▶ Exercise
According to the text on Malaysia's NIMP2030 masterplan, which two organizations collaborate strategically in the Digital Investment Office (DIO)?

*** Opening of Supplied text ***

All these will open doors to substantial development opportunities and become the primary cornerstones for the nation’s economic complexity and sustainable GDP growth.

“Through the masterplan’s ambitious industrial reforms, we will generate higher-value exports that will create more high-tech and high-paying jobs. All these will substantially raise the median salary, enhancing the lives and consumption power of Malaysians, which will, in turn, energise the business landscape,” he said.

NIMP2030 aims to propel Malaysia, among others, towards being a digitally vibrant nation, with high-income growth, and establishing Malaysia’s position as a global leader in the region’s digital economy by increasing exports derived from digital content and services.

Digital transformation and connectivity will also pave the way for Malaysian companies, especially the MSMEs to tap into more global opportunities. Empowered by enablers such as digital platforms and data centres, companies can build and expand their revenue streams and channels to thrive locally, regionally, and even globally.

“A notable enabler for this is the Digital Investment Office (DIO), a strategic collaboration between MIDA and MDEC. The DIO has been busy positioning Malaysia as the ‘Digital Heart of ASEAN’. Its promotion and facilitation efforts had secured RM80.4 billion of approved investments in digitalization as at end- 2022, exceeding the RM70 billion investment target by 2025,” said Zafrul.

Global data centres must also focus on reducing their carbon footprint. As such, the integration and availability of renewable energy are becoming key considerations for investments in this sphere.

“In sync with one of the NIMP’s missions, which is to push for net zero by 2050, Malaysia is actively pushing for a new power generation strategy. We aim to achieve 31% renewable energy in our installed capacity by 2025, with a firm goal of reaching 40% by 2035,” he said.

Integral to this vision is the government’s commitment to Environmental, Social, and Governance (ESG) practices. Zafrul announced that MITI will introduce the National Industry ESG framework, or i-ESG, for the manufacturing sector by September this year.

*** Close of Supplied text ***
*** Opening of Available data ***

Methylsilane adsorbed on a-Si₃N₄ with 4.3 NH₂/nm² and 4.3 NH/nm² (supercell area 1.16 nm², p_gas = 10 Pa) was studied in transition-state theory on optB88-vdW//r2SCAN+rVV10 (remark: not checked against measurements; one patch of a glass that a learned potential made; the slab has a lower form), where its log10 of the equilibrium fractional coverage by the intact molecule, ignoring reactions (250 °C) equals -7.7. Tetrakis(dimethylamido)hafnium adsorbed on a full inhibitor layer of (dimethylamino)trimethylsilane (bound by SiMe3(NMe2) + H* → SiC3H9* + C2H7N; 2.7 per nm²) on amorphous WO₃ with 4.1 OH/nm² (model of the native oxide on W) (supercell area 1.46 nm², p_gas = 10 Pa) was studied in transition-state theory on optB88-vdW//r2SCAN+rVV10 (remark: not checked against measurements; one patch of a glass that a learned potential made; with estimated vibrations), where its log10 of the equilibrium fractional coverage by the intact molecule, ignoring reactions (250 °C) equals -7.2. MoCl5 adsorbed on a full inhibitor layer of acetic acid (bound by AcOH + OH* → C2H3O2* + H2O; 3.8 per nm²), less one molecule per cell, on disordered RuO2 layer on Ru(0001), with 3.8 OH per nm² (a model of ruthenium's native oxide) (1.57 nm² cell, gas at 10 Pa) was studied in transition-state theory on r2SCAN+rVV10 (remark: not checked against measurements; one patch of a glass that a learned potential made; the reference layer relaxed to a lower form; with estimated vibrations), where its log10 of the equilibrium fractional coverage by the intact molecule, ignoring reactions (400 °C) equals -0.6. Within transition-state theory on r2SCAN+rVV10, (cyclopentadienyl)tris(dimethylamido)hafnium adsorbed on a full inhibitor layer of HCOOH (bound by HCOOH + OH* → CHO2* + H2O; 4.1 per nm²) on amorphous SiO₂ surface bearing 4.1 OH groups per nm² (supercell area 1.45 nm², p_gas = 10 Pa) (remark: not checked against measurements; one patch of a glass that a learned potential made; the slab has a lower form; with estimated vibrations) is found to have a log10 of the equilibrium fractional coverage by the intact molecule, ignoring reactions (250 °C) of -9.7. RuO4 adsorbed on a full inhibitor layer of HCOOH (bound by HCOOH → CHO2* + ½ H2; 5.6 per nm²) on bare TiN(100) surface (supercell area 1.78 nm², p_gas = 10 Pa) was studied in transition-state theory on optB88-vdW//r2SCAN+rVV10 (remark: not checked against measurements; its electronic state is in doubt; the adsorbed precursor is ionized, so this holds only at about one per cell; with estimated vibrations), where its log10 of the equilibrium fractional coverage by the intact molecule, ignoring reactions (250 °C) equals -3.6. C6H6 adsorbed on amorphous HfO2 with 6.7 OH per nm² (1.19 nm² cell, gas at 10 Pa) was studied in transition-state theory on rev-vdW-DF2//r2SCAN+rVV10 (remark: not checked against measurements; one patch of a glass that a learned potential made), where its log10 of the equilibrium fractional coverage by the intact molecule, ignoring reactions (250 °C) equals -6.1. Tricarbonyl(2,3-dimethylbutadiene)ruthenium adsorbed on a full inhibitor layer of butanal (bound by butanal → C4H7O* + ½ H2; 3.8 per nm²), less one molecule per cell, on clean Ru(0001) surface (supercell area 1.57 nm², p_gas = 10 Pa) was studied in transition-state theory on optB88-vdW//r2SCAN+rVV10 (remark: not checked against measurements; it binds more strongly between the inhibitors; with estimated vibrations), where its log10 of the equilibrium fractional coverage by the intact molecule, ignoring reactions (250 °C) equals -9.2. Within transition-state theory on optB88-vdW//r2SCAN+rVV10, MoCl5 adsorbed on a full inhibitor layer of ethanol (bound by EtOH + OH* → C2H5O* + H2O; 4.7 per nm²) on amorphous Ta₂O₅ surface bearing 4.7 OH groups per nm² (supercell area 1.27 nm², p_gas = 10 Pa) (remark: not checked against measurements; it binds more strongly between the inhibitors; one patch of a glass that a learned potential made; rates may be too high at low temperature; the slab has a lower form; with estimated vibrations) is found to have a log10 of the equilibrium fractional coverage by the intact molecule, ignoring reactions (400 °C) of -8.3. Within transition-state theory on r2SCAN+rVV10, MoO2Cl2 adsorbed on a full inhibitor layer of methanesulfonic acid (bound by MeSO3H → CH3SO3* + ½ H2; 5.9 per nm²), less one molecule per cell, on bare Mo(110) (1.54 nm² cell, gas at 10 Pa) (remark: not checked against measurements; the reference layer relaxed to a lower form; with estimated vibrations) is found to have a log10 of the equilibrium fractional coverage by the intact molecule, ignoring reactions (400 °C) of -4.8. H2 adsorbed on amorphous Al₂O₃ surface with 7.2 OH groups per nm² after bis(tert-butylimido)bis(dimethylamido)molybdenum reacts with O-H* to form O-Mo(NtBu)2(NMe2)* and release dimethylamine (supercell area 2.22 nm², p_gas = 10 Pa) was studied in transition-state theory on optB88-vdW//r2SCAN+rVV10 (remark: not checked against measurements; one patch of a glass that a learned potential made; the precursor's own reaction is doubtful; the slab has a lower form), where its log10 of the equilibrium fractional coverage by the intact molecule, ignoring reactions (250 °C) equals -7.8. ZrCl4 adsorbed on a full inhibitor layer of aniline (bound by aniline → C6H6N* + ½ H2; 2.0 per nm²) on clean W(110) surface (supercell area 1.48 nm², p_gas = 10 Pa) was studied in transition-state theory on r2SCAN+rVV10 (remark: not checked against measurements; the reference layer relaxed to a lower form; with estimated vibrations), where its log10 of the equilibrium fractional coverage by the intact molecule, ignoring reactions (250 °C) equals 0.0. Within transition-state theory on rev-vdW-DF2//r2SCAN+rVV10, tetrakis(dimethylamido)hafnium adsorbed on a full inhibitor layer of benzenethiol (bound by PhSH → C6H5S* + ½ H2; 5.4 per nm²), less one molecule per cell, on clean Cu(111) surface (supercell area 1.48 nm², p_gas = 10 Pa) (remark: not checked against measurements; with estimated vibrations) is found to have a log10 of the equilibrium fractional coverage by the intact molecule, ignoring reactions (250 °C) of -10.6. Bis(cyclopentadienyl)ruthenium adsorbed on Si(100) (2×1) reconstructed surface with every dimer atom capped by one H (supercell area 1.18 nm², p_gas = 10 Pa) was studied in transition-state theory on r2SCAN+rVV10 (remark: not checked against measurements), where its log10 of the equilibrium fractional coverage by the intact molecule, ignoring reactions (250 °C) equals -7.7. Within transition-state theory on optB88-vdW//r2SCAN+rVV10, GeH4 adsorbed on clean germanium (100) surface with p(2×2) ordering of buckled dimers (supercell area 1.28 nm², p_gas = 10 Pa) (remark: not checked against measurements) is found to have a log10 of the equilibrium fractional coverage by the intact molecule, ignoring reactions (250 °C) of -7.6. Within transition-state theory on rev-vdW-DF2//r2SCAN+rVV10, H2 adsorbed on amorphous MoO3 with 4.1 OH per nm² (a model of molybdenum's native oxide), carrying the product of O-H* + MoO2Cl2 → O-MoO2Cl* + HCl (1.46 nm² cell, gas at 10 Pa) (remark: not checked against measurements; one patch of a glass that a learned potential made; the precursor's own reaction is doubtful) is found to have a log10 of the equilibrium fractional coverage by the intact molecule, ignoring reactions (250 °C) of -6.8. Within transition-state theory on rev-vdW-DF2//r2SCAN+rVV10, ethanol adsorbed on bare Co(0001) (0.84 nm² cell, gas at 10 Pa) (remark: this method missed its lab check on desorption) is found to have a log10 of the equilibrium fractional coverage by the intact molecule, ignoring reactions (250 °C) of -6.5.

*** Close of Available data ***

▶ Response below
MIDA and MDEC collaborate strategically in the Digital Investment Office.